Depending on the particular circumstances of your case and criminal or DWI history, it may or may not be a good idea to submit a sample for testing. The decision is a critical one, and in almost all circumstances the motorist under arrest will not have sufficient knowledge or experience to make the best choice for his or her case.

The New York State DWI laws are somewhat unique insofar as a motorist has a “qualified right” to consult with an attorney before deciding whether to refuse or to submit a sample for chemical testing. The right is deemed “qualified” because, though the motorist has the right to call or consult with an attorney, the police do not have to wait for an attorney’s arrival or allow the motorist to seek legal advice if the act of contacting an attorney unreasonably obstructs the arrest and investigative process.

Experienced and knowledgeable New York State DWI attorneys expect taking late night calls as a part of their jobs. Speaking with an attorney is critical because taking or refusing to take a chemical test will result in consequences which could have a devastating effect on your life and DWI case.

New York State DWI Zero Tolerance Law

Are you under 21 years old?  An introduction to New York State’s Zero Tolerance Law:

The Zero Tolerance Law applies to a person under age 21 who operates a motor vehicle with a BAC of not less than .02%, nor more than .07%, regardless of whether or not the person is legally “impaired” at all.

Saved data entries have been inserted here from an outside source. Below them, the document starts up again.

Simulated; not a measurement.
{"formula": "Y6Al2CO", "space_group": "Fm-3m", "property": "electric field gradients and quadrupole couplings", "method": {"name": "r²SCAN", "program": "dft", "known_error": "In our tests on 74 crystals, 83 quadrupole couplings of various elements lay typically 10% from the measured ones, and within 25% four times in five, though small ones can be far off."}, "notes": ["The gradients are for atoms at rest. Vzz is the tensor's principal value of largest size."], "values": {"sites": {"Y": {"Vzz_1e21_V_per_m2": -13.0, "asymmetry": 0.0, "Vzz_axis": "along ⟨100⟩ (along its bonds to C and O)"}, "Al": {"Vzz_1e21_V_per_m2": 0.0}, "C": {"Vzz_1e21_V_per_m2": 0.0}, "O": {"Vzz_1e21_V_per_m2": 0.0}}}, "structure": {"cell": {"a": 9.597}, "sites": [["Y", "24e", 0.2489, 0, 0], ["Al", "8c", 0.25, 0.25, 0.25], ["C", "4a", 0, 0, 0], ["O", "4b", 0.5, 0.5, 0.5]], "relaxed_in": "r²SCAN", "starting_structure": "a calculated one from the Alexandria database"}, "ground_state": {"method": "r²SCAN", "program": "dft", "energy_above_hull_meV_per_atom": 0, "magnetic_order": "none"}, "notes_on_the_results": {"notes": ["Among the atoms of Y, Vzz lies along 3 different directions."]}, "run_times": {"this_property": ["r²SCAN single point with electric field gradients, 2 runs (10 atoms): 11 s (1,024 k-points) and 14 s (12×12×12 k-mesh) on 4 vCPUs (AMD EPYC)."]}}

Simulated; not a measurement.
{"formula": "LiFe2F6", "space_group": "P4_2/mnm", "property": "band gap", "method": {"name": "HSE06, without phonons or spin–orbit coupling", "program": "dft", "known_error": "In our tests on 44 magnetic insulators of 3d metals, HSE06 missed the measured gap, mostly an edge of absorption, by 0.7 eV on average, and was usually too wide."}, "notes": ["Those differ slightly, which adds to the error of any difference between the runs, and can by itself fail a check.", "HSE06's band edges were sought on its k-mesh, at points where the ground state's bands lie at or near their edges, and where its own levels pointed to a narrower gap. So a place that symmetry doesn't fix is usually taken from those bands, and is only rough.", "HSE06 can hold up moments and open a false gap in a compound that is really a metal, as many with one d electron or a mixed valence are.", "Coordinates of k are in the reciprocal axes of the conventional cell.", "The remaining notes are on the crystal's structure and ground state.", "A measured crystal that otherwise matches it is reported with a distortion to a lower symmetry, which the calculated one lacks.", "A real form can lie above another if it is made at high pressure or temperature. DFT can also misrank two forms, as r²SCAN puts rutile above anatase, and hcp Co above bcc.", "r²SCAN+U can choose the wrong magnetic order, or give one to a crystal that really has none."], "values": {"band_gap_eV": 0.88, "gap_type": "indirect, but nearly direct", "valence_top_at": "A", "conduction_bottom_at": "near k = (0.2, 0.19, 0.5)", "least_direct_gap_eV": 0.9, "least_direct_gap_at": "A", "sizes_of_the_largest_moments_within_atomic_spheres_μB": {"Fe": 3.84, "F": 0.11}}, "structure": {"cell": {"a": 4.67, "c": 9.103}, "sites": [["Li", "2a", 0, 0, 0], ["Fe", "4e", 0, 0, 0.3373], ["F", "4f", 0.2951, 0.2951, 0], ["F", "8j", 0.2984, 0.2984, 0.3308]], "relaxed_in": "r²SCAN+U (U = 2.5 eV on Fe)", "starting_structure": "a calculated one from the Materials Project"}, "ground_state": {"method": "r²SCAN+U", "program": "dft", "energy_above_hull_meV_per_atom": 14, "band_gap_eV": 0.33, "magnetic_order": "antiferromagnetic"}, "notes_on_the_results": {"notes": ["The remaining notes are on the crystal's structure and ground state.", "The crystal lies 14 meV per atom above another structure of this formula, a measured one (COD 1000239) in space group P4_2nm."]}, "run_times": {"this_property": ["HSE06 single point with band energies (18 atoms, 75 k-points, bands at 6 k-points, spin-polarised): 54 s on 16 vCPUs (AMD EPYC).", "PBEsol+U single point, 2 runs (18 atoms, 18 k-points, spin-polarised): 9 to 10 s each on 4 vCPUs (AMD EPYC).", "PBEsol+U search for the lowest filling of the orbitals (18 atoms, 18 k-points, spin-polarised, light settings): 38 s on 4 vCPUs (AMD EPYC).", "HSE06 single point with band energies (18 atoms, 75 k-points, bands at 7 k-points, spin-polarised): 3.7 min on 16 vCPUs (AMD EPYC).", "Together these used 77 vCPU-minutes."]}}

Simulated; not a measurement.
{"formula": "Sc3SbTe3", "space_group": "I4_132", "property": "band gap", "method": {"name": "HSE06, without phonons or spin–orbit coupling, but for the values that name the coupling", "program": "dft", "known_error": "In our tests HSE06 closed several narrow gaps, of up to 0.3 eV, and an optical one of 0.75 eV. A zero can also be false where the real crystal has a lower symmetry."}, "notes": ["The calculation keeps the crystal's symmetry, so it could miss a gap that needs orbitals or charges to order, or atoms to pair.", "The change that spin–orbit coupling makes to the gap is from HSE06 made self-consistent with it."], "values": {"band_gap_eV": 0.0, "band_gap_with_spin_orbit_eV": 0.0}, "structure": {"cell": {"a": 11.675}, "sites": [["Sc", "24g", 0.125, 0.1261, 0.3761], ["Sb", "8a", 0.125, 0.125, 0.125], ["Te", "24h", 0.125, 0.3751, 0.8749]], "relaxed_in": "r²SCAN+rVV10", "starting_structure": "a calculated one from the Alexandria database"}, "ground_state": {"method": "r²SCAN+rVV10", "program": "dft", "energy_above_hull_meV_per_atom": 8, "band_gap_eV": 0.0, "band_gap_with_spin_orbit_eV": 0.0, "magnetic_order": "none"}, "notes_on_the_results": {"notes": ["The bands touch, cross or nearly do, so any gap is under 0.05 eV.", "The band edges aren't followed once the gap has closed, so how far the bands overlap or have crossed is unknown.", "With the coupling, the bands touch or nearly do, so any gap is under 0.05 eV.", "The remaining notes are on the crystal's structure and ground state.", "Spin–orbit coupling takes the ground state's density of states at the Fermi level from 0.06 to 0.08 per eV per atom."]}, "run_times": {"this_property": ["HSE06 single point with band energies (28 atoms, 3×3×3 k-mesh, bands at 3 k-points): 4.6 min on 32 vCPUs (AMD EPYC).", "r²SCAN+SOC single point with band energies (28 atoms, 32 k-points, with a search for the band edges over many further k-points): 97 s on 16 vCPUs (AMD EPYC).", "HSE06+SOC single point with band energies (28 atoms, 3×3×3 k-mesh, bands at 1 k-point): 1.8 h on 8 vCPUs (Intel Xeon).", "r²SCAN single point, 2 runs (28 atoms): 24 s (3×3×3 k-mesh) and 37 s (4×4×4 k-mesh) on 4 vCPUs (AMD EPYC).", "r²SCAN single point (28 atoms, 5×5×5 k-mesh): 20 s on 16 vCPUs (AMD EPYC).", "r²SCAN single point with band energies, 4 runs (28 atoms, 4×4×4 k-mesh): from 23 s (bands at 16 k-points) to 55 s (bands at 52 k-points) on 16 vCPUs (AMD EPYC), summing to 2.9 min.", "Together these used 19 vCPU-hours."]}}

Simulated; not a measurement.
{"formula": "Ag3InCl8", "space_group": "C2/m", "property": "band gap", "method": {"name": "HSE06, without phonons or spin–orbit coupling", "program": "dft", "known_error": "In our tests HSE06 left no gap in two magnets that are measured to have one of about 1 eV or more."}, "notes": ["The calculation keeps the crystal's symmetry, so it could miss a gap that needs orbitals or charges to order, or atoms to pair.", "The remaining notes are on the crystal's structure and ground state.", "Without a U, r²SCAN+rVV10 can turn an insulating oxide or halide with moments into a metal.", "r²SCAN+rVV10 can give a metal moments that are too large, or that the real one lacks, and can choose the wrong order."], "caution": "The crystal's structure or ground state is in some doubt; see the notes after the results.", "values": {"band_gap_eV": 0.0, "sizes_of_the_largest_moments_within_atomic_spheres_μB": {"Ag": 0.29, "Cl": 0.2}}, "structure": {"cell": {"a": 12.713, "b": 7.337, "c": 6.979, "beta": 117.52}, "sites": [["Ag", "2a", 0, 0, 0], ["Ag", "4f", 0.25, 0.25, 0.5], ["In", "2b", 0, 0.5, 0], ["Cl", "4i", 0.2545, 0, 0.268], ["Cl", "4i", 0.2704, 0, 0.7826], ["Cl", "8j", 0.0096, 0.2534, 0.7593]], "relaxed_in": "r²SCAN+rVV10", "starting_structure": "a calculated one from the Alexandria database"}, "ground_state": {"method": "r²SCAN+rVV10", "program": "dft", "energy_above_hull_meV_per_atom": 27, "band_gap_eV": 0.0, "magnetic_order": "ferrimagnetic", "kind_of_order_is_decided_in_this_method": false}, "notes_on_the_results": {"notes": ["Neither spin has a gap at the Fermi level in HSE06.", "The remaining notes are on the crystal's structure and ground state.", "The magnetic order is undecided, since the lowest states are too close to rank with confidence."]}, "run_times": {"this_property": ["HSE06 single point with band energies (12 atoms, 60 k-points, bands at 10 k-points, spin-polarised): 58 s on 16 vCPUs (AMD EPYC).", "PBEsol+U single point (12 atoms, 12 k-points, spin-polarised): 9 s on 4 vCPUs (AMD EPYC).", "HSE06 single point (12 atoms, 60 k-points, spin-polarised): 38 s on 16 vCPUs (AMD EPYC).", "Together these used 26 vCPU-minutes."]}}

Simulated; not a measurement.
{"formula": "La4Ru2Cu", "space_group": "Cm", "property": "plasma frequency and Fermi velocity", "method": {"name": "r²SCAN", "program": "The DFT code and BoltzTraP2 26.3.1", "known_error": "In our tests on 28 metals, its plasma frequencies missed the measured ones by 13% in the median and were mostly too high, most of all in the magnets Fe and FeSn, at 1.7 and 2.6 times the measured."}, "notes": ["BoltzTraP2 interpolated the bands from 1146 irreducible k-points. The sums over the Fermi surface are at 300 K, without spin–orbit coupling. The plasma frequency is Drude's, unscreened. All electrons are taken to have one mean free path λ, which isn't calculated. Correlations that make electrons heavier are left out."], "structure": {"cell": {"a": 12.345, "b": 8.504, "c": 7.814, "beta": 111.25}, "sites": [["La", "2a", 0, 0, 0], ["La", "2a", 0.0026, 0, 0.4771], ["La", "2a", 0.4885, 0, 0.4655], ["La", "2a", 0.504, 0, 0.0058], ["La", "4b", 0.2273, 0.2355, 0.3637], ["La", "4b", 0.242, 0.2257, 0.8656], ["Ru", "2a", 0.2589, 0, 0.121], ["Ru", "2a", 0.286, 0, 0.6414], ["Ru", "4b", 0.4524, 0.2488, 0.2193], ["Cu", "2a", 0.7842, 0, 0.6415], ["Cu", "2a", 0.7917, 0, 0.1344]], "relaxed_in": "r²SCAN", "starting_structure": "a calculated one from the Alexandria database"}, "values": {"plasma_frequency_eV": 2.19, "rms_fermi_velocity_1e5_m_per_s": 2.73, "resistivity_times_mean_free_path_1e-16_ohm_m2": 29.9, "lowest_plasma_frequency_eV": 2.14, "highest_plasma_frequency_eV": 2.21, "resistivity_times_mean_free_path_along_best_axis_1e-16_ohm_m2": 28.4, "resistivity_times_mean_free_path_along_worst_axis_1e-16_ohm_m2": 33.0}, "ground_state": {"method": "r²SCAN", "program": "dft", "energy_above_hull_meV_per_atom": 75, "magnetic_order": "none"}, "notes_on_the_results": {"notes": ["The plasma frequency is 2.21 eV along a, 2.21 along b and 2.14 normal to the ab plane, with a root mean square of 2.19. On their own k-mesh, these sums have 0.67 states per eV and atom at the Fermi level.", "The resistivity times λ is 28.4 × 10⁻¹⁶ Ω m² along b, 28.7 at 11° from the normal to the bc plane and 33.0 at 11° from c, with a harmonic mean of 29.9."]}, "run_times": {"this_property": ["r²SCAN single point with band energies, 8 runs (14 atoms, 120 k-points): from 17 s (bands at 55 k-points) to 3.6 min (bands at 320 k-points) on 16 vCPUs, summing to 14 min.", "BoltzTraP2, band interpolation and Boltzmann transport, 4 runs (14 atoms, 7 bands): from 2 s (55 irreducible k-points) to 7 s (1,146 irreducible k-points) on 4 vCPUs (AMD EPYC), summing to 13 s.", "Together these used 3.7 vCPU-hours."]}}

If you are pulled over in your car by a police officer, and then the police officer determines that you are under 21 and have consumed alcohol, you will be temporarily detained for the purpose of taking a breathalyzer test to determine your BAC level. This usually occurs at the police station.

With a BAC level of not less than .02% nor more than .05%, you will not be charged with DWI, but you will be referred to the DMV to determine whether or not your license should be suspended for violating the Zero Tolerance Law.  You will be provided with a notice to appear for a hearing before an administrative law judge of the Department of Motor Vehicles. It’s during this hearing that a police officer must prove that there was a lawful vehicle stop, that you were driving the vehicle, that you were under 21 at the time of the offense, that the request to take a BAC test was proper, that the BAC test was correctly administered, and that either your BAC was .02% or more at the time of driving or that you refused the breath test.

After testimony is taken from the police officers involved, and then from you (if you wish, but you are not required to testify) and/or your witnesses, the administrative law judge decides whether or not a Zero Tolerance violation occurred, and if a refusal occurred (if applicable).  If such findings are made, you will lose your license.  For a first-time Zero Tolerance violation, you will lose your license for six months.  If you are under 21 and refused a breathalyzer test, your license will be revoked for at least one year.  At the very least, you will also have to pay various civil fees to the DMV before you are granted back your driving privileges.

With a BAC level of more than .05% but less than .08%, the police will have the option of charging you with DWAI and “common law” DWI.  With a BAC level of more than than .08%, you will be charged with a DWI “per se” and “common law” DWI.  In such a case, you will be summoned to appear in criminal court for these charges.  If you are convicted of DWI or DWAI and were under 21 years old at the time of committing the offense, you will lose your license for at least one year.